Freeman Wills Crofts is regarded, amongst collectors, as a leading light of the
'Golden Age of Crime Fiction', although he probably remains anonymous
to a new generation of readers, unlike Christie and Sayers et al.
This is a shame, as Crofts was a key pioneer of the genre. In fact, his main series character,
Inspector French, is widely credited as being the first series police officer to feature
as the main investigative character. The penchant at the time being for amateur sleuths
such as Poirot, Marple and Wimsey etc with the police playing a more sedentary role.
Crofts was born in 1879 in Ireland, the son of a British army Doctor.
After a religious upbringing and education, Crofts went on to become
a railway engineer, a job he stuck with for most of his working life.
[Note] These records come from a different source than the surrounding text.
First-principles data

orthorhombic O₁₆SiSn₇ [No. 71] / r2SCAN / net magnetization 0.0 Bohr magnetons per atom
Zr4SiC2 [Cmcm] / r2SCAN+rVV10 / net magnetization 0.0 Bohr magnetons per atom
monoclinic Cs₈F₄₈H₈Hg₇Tc [No. 8] / r2SCAN (remark: the magnetic order is undecided) / net magnetization 0.0 Bohr magnetons per atom
hexagonal LaNaSn [No. 194] / r2SCAN / net magnetization 0.0 Bohr magnetons per atom
orthorhombic InS₃Sc [No. 36] / HSE06+D3 / net magnetization 0.0 Bohr magnetons per atom
Ga7Ti8RuF48 [P-1] / HSE06 / net magnetization 0.1 Bohr magnetons per atom
rhombohedral HfO₅₆V₁₆Zr₇ [No. 148] / r2SCAN / net magnetization 0.0 Bohr magnetons per atom
Ag3SbS4 [Pmn21] / HSE06 / net magnetization 0.0 Bohr magnetons per atom
β-MgPd₃ / r2SCAN / net magnetization 0.0 Bohr magnetons per atom
monoclinic K₄Nb₂O₇ [No. 12] / r2SCAN0 / net magnetization 0.0 Bohr magnetons per atom
Be31PdO32 [P1] / r2SCAN (remark: the magnetic order is undecided) / net magnetization 0.0 Bohr magnetons per atom
tetragonal In₃Mg₆Pd [No. 123] / r2SCAN / net magnetization 0.0 Bohr magnetons per atom
orthorhombic Cd₃MgS₄ [No. 31] / r2SCAN+rVV10 / net magnetization 0.0 Bohr magnetons per atom
LaMg4Ir [P3221] / r2SCAN / net magnetization 0.0 Bohr magnetons per atom
monoclinic O₆TiV₂ [No. 8] / r2SCAN+U / net magnetization 0.0 Bohr magnetons per atom
hexagonal AlC₂GeV₄ [No. 187] / PBEsol / net magnetization 0.0 Bohr magnetons per atom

low-density amorphous structure of InGaZnO4 at 5.24 grams per cubic centimetre, Zn atom (bonded to 4 O; 3.88 Å from the defect) at interstitial H (charge -1; as a hydroxyl; nearest metals In at 2.5 Å, In at 2.7 Å, Zn at 2.8 Å, In at 2.8 Å and In at 3.1 Å)
functional: HSE06 on r2SCAN geometries
remark: such values missed their lab check; a learned potential made the glass; metals trap two of the electrons, and in HSE06 such forms are almost never as stable as charge +1; includes a lasting rearrangement of the glass
nuclear quadrupole coupling constant C_Q of ⁶⁷Zn: -30.5 MHz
{"compound": "orthorhombic tin zinc oxide (SnZnO2)", "space_group": "Aem2", "method": "rev-vdW-DF2", "computed VBM–CBM gap [eV]": 1.71}
{"compound": "hexagonal La2SSe2", "space_group": "P-6m2", "system": "(10-10) biaxial strain, ε = -1.5%", "method": "r2SCAN", "volume [Å^3/atom]": 34.4}
{"compound": "Cu3V2Sb4", "space_group": "P63/mmc", "system": "-2.25% uniaxial strain along [1-100]", "method": "SevenNet-0 (machine-learned potential)", "volume [Å^3/atom]": 18.7}
{"compound": "anatase TiO2", "space_group": "I41/amd", "system": "+1% biaxial strain in the (001) plane", "method": "PET-OMat-S (machine-learned potential)", "lowest zone-centre optic mode frequency (negative when imaginary) [cm^-1]": 71.74}
{"compound": "monoclinic NbSe2Br2", "space_group": "C2/m", "system": "(001) biaxial strain, ε = +2.4%", "method": "PBE+D3(BJ)", "E_strain [meV/atom]": 9.110, "mean in-plane normal stress in the tension-positive convention [GPa]": 2.321}
{"compound": "hexagonal VNb2CN2", "space_group": "P-6m2", "method": "MACE-MPA-0 (machine-learned potential)", "G_Hill [GPa]": 104.0, "Young's modulus E in the Hill approximation [GPa]": 278.3, "elastic stiffness c11 [GPa]": 449.9, "elastic stiffness c12 [GPa]": 190.9, "elastic stiffness c13 [GPa]": 192.1, "elastic stiffness c33 [GPa]": 526.8}
{"compound": "monoclinic Li6S2HCl", "space_group": "C2", "method": "PBEsol", "a-axis lattice constant [Å]": 6.692, "length of lattice vector b [Å]": 5.796, "c-axis length [Å]": 8.917, "D_calc [g/cm3]": 1.385, "conventional unit cell angle β [deg]": 99.69}
{"compound": "3R-gallium selenide", "system": "(0001) biaxial strain, ε = +1%", "method": "PBE0@PBE", "remark": "doubtful: the step to a band edge, which was taken from another method's bands, may not hold here", "computed Eg (direct) [eV]": 1.590, "experiment": "unstrained GaSe (R3m): band gap 2.0 eV"}
{"compound": "hexagonal intermetallic IrCu", "space_group": "P-6m2", "method": "PBE", "D_calc [g/cm3]": 15.67, "mean NN distance [Å]": 2.669, "a-axis lattice constant [Å]": 2.683, "c-axis length [Å]": 4.346, "average Ir-site bond length (12 nearest neighbors) [Å]": 2.676}
{"compound": "PdAu2In3", "space_group": "R3m", "system": "at 8 GPa", "method": "PBE", "D(E) averaged from about 0.2 eV below to about 0.2 eV above EF [states/eV per atom]": 0.379}
{"compound": "monoclinic hafnium titanium carbide (HfTiC2)", "space_group": "Cm", "method": "PBE", "formation energy from the elements [eV atom⁻¹]": -0.90}
{"compound": "rhombohedral bismuth telluride", "space_group": "R-3m", "system": "ε_biax = +1.6% in the (0001) plane, all other strains zero", "method": "PBE+D3(BJ)", "computed VBM–CBM gap [eV]": 0.22, "experiment": "unstrained Bi2Te3 (tetradymite-type, R-3m): band gap 0.13 eV (300 K)"}
{"compound": "orthorhombic intermetallic NiMn", "space_group": "Amm2", "system": "15 GPa", "method": "MEAM (force field)", "volume [Å^3/atom]": 10.8, "experiment": "NiMn (P4/mmm) at ambient pressure: volume 11.89 Å³/atom (diffraction)"}
{"compound": "orthorhombic bismuth niobate", "space_group": "Cmmm", "method": "MACE-MPA-0 (machine-learned potential)", "remark": "without LO-TO splitting", "highest phonon wavenumber at q = 0 (without LO–TO splitting) [cm^-1]": 707, "experiment": "BiNbO4 (Pnna): highest zone-centre phonon 894 cm⁻¹ (powder, Raman scattering at room temperature)"}
{"compound": "orthorhombic barium zirconium titanium oxide (Ba2ZrTiO6)", "space_group": "Pmm2", "system": "initial symmetry Pmm2", "method": "HSE06", "computed VBM–CBM gap [eV]": 3.88, "experiment": "Ba2ZrTiO6 (alloy, Pm-3m): band gap 3.3 eV (diffuse reflectance)"}
{"compound": "monoclinic cobalt palladium germanide (CoPdGe2)", "space_group": "P21", "system": "(001) biaxial strain, ε = -1%", "method": "PBE", "D(E) averaged from about 0.2 eV below to about 0.2 eV above EF [states/eV per atom]": 0.502}
{"compound": "hexagonal TiReS2Se2", "space_group": "P-6m2", "system": "(0001) biaxial strain, ε = -1.5%", "method": "PBE+D3(BJ)", "volume [Å^3/atom]": 18.1}
{"compound": "WCoAl", "space_group": "P3112", "method": "PBEsol", "computed VBM–CBM gap [eV]": 0.00}
{"compound": "monoclinic Ga7P6As", "space_group": "Cm", "method": "PET-MAD-S 1.6 (machine-learned potential)", "volume [Å^3/atom]": 20.6}
{"compound": "orthorhombic InAl3P2As2", "space_group": "Pmm2", "system": "[100] axis strained uniaxially by -1.6%", "method": "PBE", "hole eff. mass (directional harmonic avg.) [m0]": 0.250, "E_strain [meV/atom]": 2.014, "uniaxial stress (tension positive) [GPa]": -1.716}
{"compound": "CdSnZn2O4", "space_group": "Imm2", "system": "at 2.5 GPa", "method": "PBE+D3(BJ)", "volume [Å^3/atom]": 14.6}
{"compound": "Sc2GaN3", "space_group": "I4/mmm", "method": "PBE", "electron effective mass [m0]": 0.25}
{"compound": "monoclinic sodium zinc orthosilicate", "space_group": "Pc", "method": "MACE-MPA-0 (machine-learned potential)", "volume [Å^3/atom]": 13.1, "experiment": "volume 12.51 Å³/atom (diffraction)"}
{"compound": "h-MgO", "space_group": "P63/mmc", "system": "-2.4% biaxial strain in the (11-20) plane", "method": "PBE", "remark": "doubtful; without LO-TO splitting", "highest phonon wavenumber at q = 0 (without LO–TO splitting) [cm^-1]": 577, "experiment": "unstrained MgO (rocksalt, Fm-3m): highest zone-centre phonon 396 cm⁻¹ (single crystal, 300 K, infrared spectroscopic ellipsometry)"}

Computed values

| Crystal | Symmetry | Method | Enthalpy of mixing ΔH$_{mix}$ from the P2 end members SnGe$_3$O$_8$ and SnHf$_3$O$_8$ [meV atom⁻¹] |
|---|---|---|---|
| SnHfGe$_2$O$_8$ | #3 | r2SCAN meta-GGA | 42.84 |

Sb₂Zn	Pbca	Boltzmann equation in r2SCAN	wave-like tunneling fraction of the lattice thermal conductivity at room temperature from the Boltzmann transport equation with r2SCAN 2.61 %; κL anisotropy (max/min) at room temperature from the r²SCAN phonon BTE 1.67; smallest principal value of the lattice thermal conductivity tensor at room temperature from the Boltzmann transport equation with r²SCAN 5.02 W/(m K); mean ratio of phonon line width to phonon frequency at room temperature (DFT-BTE, r2SCAN) 0.91 %; average κL at room temperature (BTE, r2SCAN) 6.44 W/(m K)	-
BeMgTe₂	I-42d	Boltzmann equation in r2SCAN+rVV10	wave-like tunneling fraction of the lattice thermal conductivity at room temperature from the Boltzmann transport equation with r2SCAN 0.73 %; κL anisotropy (max/min) at room temperature from the r²SCAN phonon BTE 1.13; smallest principal value of the lattice thermal conductivity tensor at room temperature from the Boltzmann transport equation with r²SCAN 14.18 W/(m K); mean ratio of phonon line width to phonon frequency at room temperature (DFT-BTE, r2SCAN) 0.49 %; average κL at room temperature (BTE, r2SCAN) 15.38 W/(m K); direction-averaged lattice thermal conductivity κL for 20 nm grains at room temperature from dispersion-corrected r2SCAN 3.1 W/(m K)	-
Cl₃OPr₂	C2/m	Boltzmann equation in r2SCAN+rVV10	wave-like tunneling fraction of the lattice thermal conductivity at room temperature from the Boltzmann transport equation with r2SCAN 3.00 %; κL anisotropy (max/min) at room temperature from the r²SCAN phonon BTE 3.17; smallest principal value of the lattice thermal conductivity tensor at room temperature from the Boltzmann transport equation with r²SCAN 1.93 W/(m K); mean ratio of phonon line width to phonon frequency at room temperature (DFT-BTE, r2SCAN) 1.50 %; direction-averaged lattice thermal conductivity κL at room temperature from dispersion-corrected r2SCAN 3.8 W/(m K)	-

Calculations on In₂Al₃AsSb₄ (Cm) with PET-OMat-S+D3(BJ) (machine-learned potential) yield a shear modulus (Hill average) of 25.17 GPa, a Young's modulus (Hill average) of 64.86 GPa, a Poisson's ratio (Hill average) of 0.288, a Vickers hardness (empirical estimate) of 3.801 GPa, a longitudinal speed of sound in a polycrystal of 4.179 km/s and a transverse speed of sound in a polycrystal of 2.280 km/s.
Calculations on Ba₂SrSn₂O₇ (I4/mmm) with SevenNet-l3i5 (machine-learned potential) yield a shear modulus (Hill average) of 64.04 GPa, a Young's modulus (Hill average) of 161.2 GPa, an elastic constant C11 of 210.4 GPa, an elastic constant C12 of 57.69 GPa, an elastic constant C13 of 66.83 GPa and an elastic constant C33 of 197.8 GPa.
Calculations on Mg₄Pt₃Hg (P4/mmm) with PET-OMat-S (machine-learned potential) yield a shear modulus (Hill average) of 30.71 GPa, a Young's modulus (Hill average) of 83.55 GPa, an elastic constant C11 of 152.9 GPa, an elastic constant C12 of 52.00 GPa, an elastic constant C13 of 93.96 GPa and an elastic constant C33 of 111.7 GPa.
With SevenNet-l3i5 (machine-learned potential), we obtain for Cs₂YScSe₄ (P3̄m1) (on the lattice of Cs2YScS4) a shear modulus (Hill average) of 23.30 GPa, a Young's modulus (Hill average) of 62.06 GPa, an elastic constant C11 of 80.10 GPa, an elastic constant C12 of 46.16 GPa, an elastic constant C13 of 50.12 GPa and an elastic constant C33 of 107.7 GPa.
Calculations on CsScZnF₆ (P312) with PET-MAD-S 1.6+D3(BJ) (machine-learned potential) yield a shear modulus (Hill average) of 12.99 GPa, a Young's modulus (Hill average) of 34.85 GPa, an elastic constant C11 of 69.00 GPa, an elastic constant C12 of 40.62 GPa, an elastic constant C13 of 23.01 GPa and an elastic constant C33 of 40.24 GPa.
Calculations on Pb₂MgSn₃S₆ (C2/m) with PET-MAD-S 1.6 (machine-learned potential) yield a shear modulus (Hill average) of 17.49 GPa, a Young's modulus (Hill average) of 45.09 GPa, a Poisson's ratio (Hill average) of 0.289, a longitudinal speed of sound in a polycrystal of 3.283 km/s, a transverse speed of sound in a polycrystal of 1.788 km/s and an elastic Debye temperature of 203.2 K.
With SevenNet-0 (machine-learned potential), we obtain for La₂OsCuSi₄ (Amm2) a shear modulus (Hill average) of 29.92 GPa, a Young's modulus (Hill average) of 81.76 GPa, a Poisson's ratio (Hill average) of 0.366, a longitudinal speed of sound in a polycrystal of 4.492 km/s, a transverse speed of sound in a polycrystal of 2.062 km/s and an elastic Debye temperature of 259.2 K.
Calculations on CsRbCd2Bi2 (P4mm) with PET-MAD-S 1.6 (machine-learned potential) yield a shear modulus (Hill average) of 9.79 GPa, a Young's modulus (Hill average) of 24.54 GPa, an elastic constant C11 of 36.33 GPa, an elastic constant C12 of 5.49 GPa, an elastic constant C13 of 10.79 GPa and an elastic constant C33 of 23.43 GPa.
Calculations on 4H-Si with optB88-vdW yield a shear modulus (Hill average) of 65.98 GPa, a Young's modulus (Hill average) of 158.2 GPa, an elastic constant C11 of 183.8 GPa, an elastic constant C12 of 46.67 GPa and an elastic constant C13 of 31.29 GPa. In experiments on Si (Fd-3m), the shear modulus is 66.6 GPa (isotropic aggregate from single-crystal elastic data) and the Young's modulus is 161 GPa (polycrystal, approximate value).
Calculations on TiAu5As (P4/mmm) with PET-OMat-S (machine-learned potential) yield a shear modulus (Hill average) of 20.42 GPa, a Young's modulus (Hill average) of 57.59 GPa, an elastic constant C11 of 121.7 GPa, an elastic constant C12 of 97.16 GPa, an elastic constant C13 of 95.07 GPa and an elastic constant C33 of 149.0 GPa.
Calculations on Ge₄SeTe₃ (Pm) with PET-MAD-S 1.6 (machine-learned potential) yield a shear modulus (Hill average) of 22.47 GPa, a Young's modulus (Hill average) of 54.15 GPa, a Poisson's ratio (Hill average) of 0.205, a longitudinal speed of sound in a polycrystal of 3.235 km/s, a transverse speed of sound in a polycrystal of 1.970 km/s and an elastic Debye temperature of 216.1 K.
With PET-OMat-S (machine-learned potential), we obtain for YAgCuPb (F4̄3m) a shear modulus (Hill average) of 15.73 GPa, a Young's modulus (Hill average) of 43.87 GPa, an elastic constant C11 of 76.66 GPa, an elastic constant C12 of 66.00 GPa, an elastic constant C44 of 31.19 GPa and a Poisson's ratio (Hill average) of 0.395.
With MACE-MPA-0 (machine-learned potential), we obtain for SiSn (P63mc) a shear modulus (Hill average) of 26.28 GPa, a Young's modulus (Hill average) of 69.91 GPa, an elastic constant C11 of 104.7 GPa, an elastic constant C12 of 53.58 GPa, an elastic constant C13 of 46.84 GPa and an elastic constant C33 of 113.7 GPa.
With PET-OMat-S (machine-learned potential), we obtain for Co₈Ge (I4/mmm) a shear modulus (Hill average) of 83.86 GPa, a Young's modulus (Hill average) of 215.1 GPa, an elastic constant C11 of 289.2 GPa, an elastic constant C12 of 84.53 GPa, an elastic constant C13 of 123.7 GPa and an elastic constant C33 of 241.8 GPa.
With SevenNet-0 (machine-learned potential), we obtain for Ti₃SnO (Pm3̄m) a shear modulus (Hill average) of 37.60 GPa, a Young's modulus (Hill average) of 103.4 GPa, an elastic constant C11 of 174.2 GPa, an elastic constant C12 of 118.8 GPa, an elastic constant C44 of 46.20 GPa and a Poisson's ratio (Hill average) of 0.374.
With SevenNet-0 (machine-learned potential), we obtain for ZrW₂AlC₄ (C2/m) a shear modulus (Hill average) of 35.37 GPa, a Young's modulus (Hill average) of 102.2 GPa, a Poisson's ratio (Hill average) of 0.444, a longitudinal speed of sound in a polycrystal of 5.936 km/s, a transverse speed of sound in a polycrystal of 1.879 km/s and an elastic Debye temperature of 285.9 K.
With PET-OMat-S+D3(BJ) (machine-learned potential), we obtain for LiCuHgSiS₄ (I4̄) a shear modulus (Hill average) of 23.62 GPa, a Young's modulus (Hill average) of 62.89 GPa, an elastic constant C11 of 86.34 GPa, an elastic constant C12 of 55.81 GPa, an elastic constant C13 of 51.29 GPa and an elastic constant C33 of 73.58 GPa.
Calculations on HfPd₂Al (P6₃/mmc) with PET-OMAD-S (machine-learned potential) yield a shear modulus (Hill average) of 55.92 GPa, a Young's modulus (Hill average) of 149.4 GPa, an elastic constant C11 of 233.5 GPa, an elastic constant C12 of 124.7 GPa, an elastic constant C13 of 94.23 GPa and an elastic constant C33 of 274.9 GPa.
Calculations on Ni₂CuIn₄ (R3̄m) (on the lattice of Ni2AuIn4) with SevenNet-0 (machine-learned potential) yield a shear modulus (Hill average) of 17.84 GPa, a Young's modulus (Hill average) of 48.83 GPa, an elastic constant C11 of 81.70 GPa, an elastic constant C12 of 51.42 GPa, an elastic constant C13 of 52.15 GPa and an elastic constant C33 of 83.18 GPa.
With MACE-MPA-0 (machine-learned potential), we obtain for Fe₃Ni (Cmmm) a shear modulus (Hill average) of 69.13 GPa, a Young's modulus (Hill average) of 185.4 GPa, an energy relative to the R-3m structure of -22.92 meV/atom, a Poisson's ratio (Hill average) of 0.341, a longitudinal speed of sound in a polycrystal of 5.995 km/s and a transverse speed of sound in a polycrystal of 2.948 km/s.
Calculations on LuIn₂ (P6/mmm) with MACE-MPA-0 (machine-learned potential) yield a shear modulus (Hill average) of 21.83 GPa, a Young's modulus (Hill average) of 57.57 GPa, an elastic constant C11 of 84.95 GPa, an elastic constant C12 of 61.08 GPa, an elastic constant C13 of 30.29 GPa and an elastic constant C33 of 73.86 GPa.
Calculations on cubic NaTaO₃ (Pm3̄m) with PBEsol yield a shear modulus (Hill average) of 116.6 GPa, a Young's modulus (Hill average) of 294.6 GPa, an elastic constant C11 of 475.1 GPa, an elastic constant C12 of 73.69 GPa and an elastic constant C44 of 79.74 GPa.
Calculations on K2Hf2O5 (C2/m) with MACE-MPA-0 (machine-learned potential) yield a shear modulus (Hill average) of 22.26 GPa, a Young's modulus (Hill average) of 57.96 GPa, a Poisson's ratio (Hill average) of 0.302, a longitudinal speed of sound in a polycrystal of 3.929 km/s, a transverse speed of sound in a polycrystal of 2.092 km/s and an elastic Debye temperature of 262.2 K.
With vdW-DF3-opt1, we obtain for cinnabar (HgS) a shear modulus (Hill average) of 14.33 GPa, a Young's modulus (Hill average) of 36.11 GPa, an elastic constant C11 of 40.94 GPa, an elastic constant C12 of 10.68 GPa and an elastic constant C13 of 18.66 GPa. When it is measured, the C11 is 35.36 GPa (α (cinnabar), single crystal, constant electric field), the C12 is 7.02 GPa (cinnabar, single crystal) and the C13 is 8.66 GPa (α (cinnabar), single crystal, constant electric field).
Calculations on Cs₂Ca₂PAs (P4mm) with r2SCAN yield a shear modulus (Hill average) of 12.21 GPa, a Young's modulus (Hill average) of 31.12 GPa, an elastic constant C11 of 48.88 GPa, an elastic constant C12 of 7.79 GPa and an elastic constant C13 of 14.78 GPa.
With PET-MAD-S 1.6 (machine-learned potential), we obtain for Fr₈Pd₄Bi₃Sb (Imm2) a shear modulus (Hill average) of 6.65 GPa, a Young's modulus (Hill average) of 17.87 GPa, a Poisson's ratio (Hill average) of 0.342, a longitudinal speed of sound in a polycrystal of 1.945 km/s, a transverse speed of sound in a polycrystal of 0.953 km/s and an elastic Debye temperature of 91.73 K.
With PET-OMat-S (machine-learned potential), we obtain for VPd3 (P63/mmc) a shear modulus (Hill average) of 63.01 GPa, a Young's modulus (Hill average) of 167.9 GPa, a Poisson's ratio (Hill average) of 0.333, a longitudinal speed of sound in a polycrystal of 4.904 km/s, a transverse speed of sound in a polycrystal of 2.456 km/s and an elastic Debye temperature of 334.7 K. Experimentally, VPd3 (I4/mmm) has a shear modulus of 75.5 GPa (ultrasonic sound velocities at 10 MHz), a longitudinal speed of sound of 5.137 km/s (polycrystal, ultrasonic) and a transverse speed of sound of 2.66 km/s (by ultrasonic measurement, on a polycrystal).
With PET-OMAD-S (machine-learned potential), we obtain for TaRh (Pmma) a shear modulus (Hill average) of 76.54 GPa, a Young's modulus (Hill average) of 207.4 GPa, a Poisson's ratio (Hill average) of 0.355, a longitudinal speed of sound in a polycrystal of 4.714 km/s, a transverse speed of sound in a polycrystal of 2.235 km/s and an elastic Debye temperature of 301.0 K.
Calculations on NbCo2Cu (I4/mmm) with MACE-MPA-0 (machine-learned potential) yield a shear modulus (Hill average) of 79.70 GPa, a Young's modulus (Hill average) of 211.4 GPa, an elastic constant C11 of 272.1 GPa, an elastic constant C12 of 137.1 GPa, an elastic constant C13 of 190.1 GPa and an elastic constant C33 of 253.9 GPa.
Calculations on TaMo₈ (I4/mmm) with EAM (force field) yield a shear modulus (Hill average) of 116.2 GPa, a Young's modulus (Hill average) of 302.8 GPa, an elastic constant C11 of 423.3 GPa, an elastic constant C12 of 172.0 GPa, an elastic constant C13 of 171.3 GPa and an elastic constant C33 of 420.4 GPa.
Calculations on HfNbSiGe (P2₁/m) with PET-OMat-S (machine-learned potential) yield a shear modulus (Hill average) of 71.95 GPa, a Young's modulus (Hill average) of 185.8 GPa, a Poisson's ratio (Hill average) of 0.291, a longitudinal speed of sound in a polycrystal of 5.188 km/s, a transverse speed of sound in a polycrystal of 2.817 km/s and an elastic Debye temperature of 363.6 K.
Calculations on Mn₂NiGaN (P4/mmm) with MACE-MPA-0 (machine-learned potential) yield a shear modulus (Hill average) of 70.31 GPa, a Young's modulus (Hill average) of 180.7 GPa, an elastic constant C11 of 233.7 GPa, an elastic constant C12 of 55.83 GPa, an elastic constant C13 of 101.1 GPa and an elastic constant C33 of 302.8 GPa.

But it was not until recovering from a serious illness, in 1919, that Crofts dipped his
to the literary
pool that was to become the 'Golden Age of Crime Fiction'.
The result was his first, and arguably best, novel The Cask. It was published
in 1920 by Collins and was an immediate success both at home and abroad. It was, and
still is, an important landmark book.
Crofts background, in railways and engineering, emerges frequently (too frequently for some)
throughout his books. His greatest strength is also his greatest weakness, depending on your point of
view. The great attention to detail, whilst admirable, can come at the expense of slightly
shallow or weak characters. That said, his books are well plotted and perfectly capture
the mood and essence of the period.
Inspector French did not make his first appearance until the fifth book, Inspector
French's Greatest Cases. It was published in 1925 by Collins and saw the beginning of
a 30 year run during which Crofts delivered a French novel every year.
Following another bout of illness, Crofts passed away in 1957 shortly after his final novel
Anything to Declare? was published by Hodder & Stoughton. Whilst Crofts may not have been
'literary' exponent of crime fiction, he was, and remains, an important and influential figure in
the development of crime fiction as we know it today.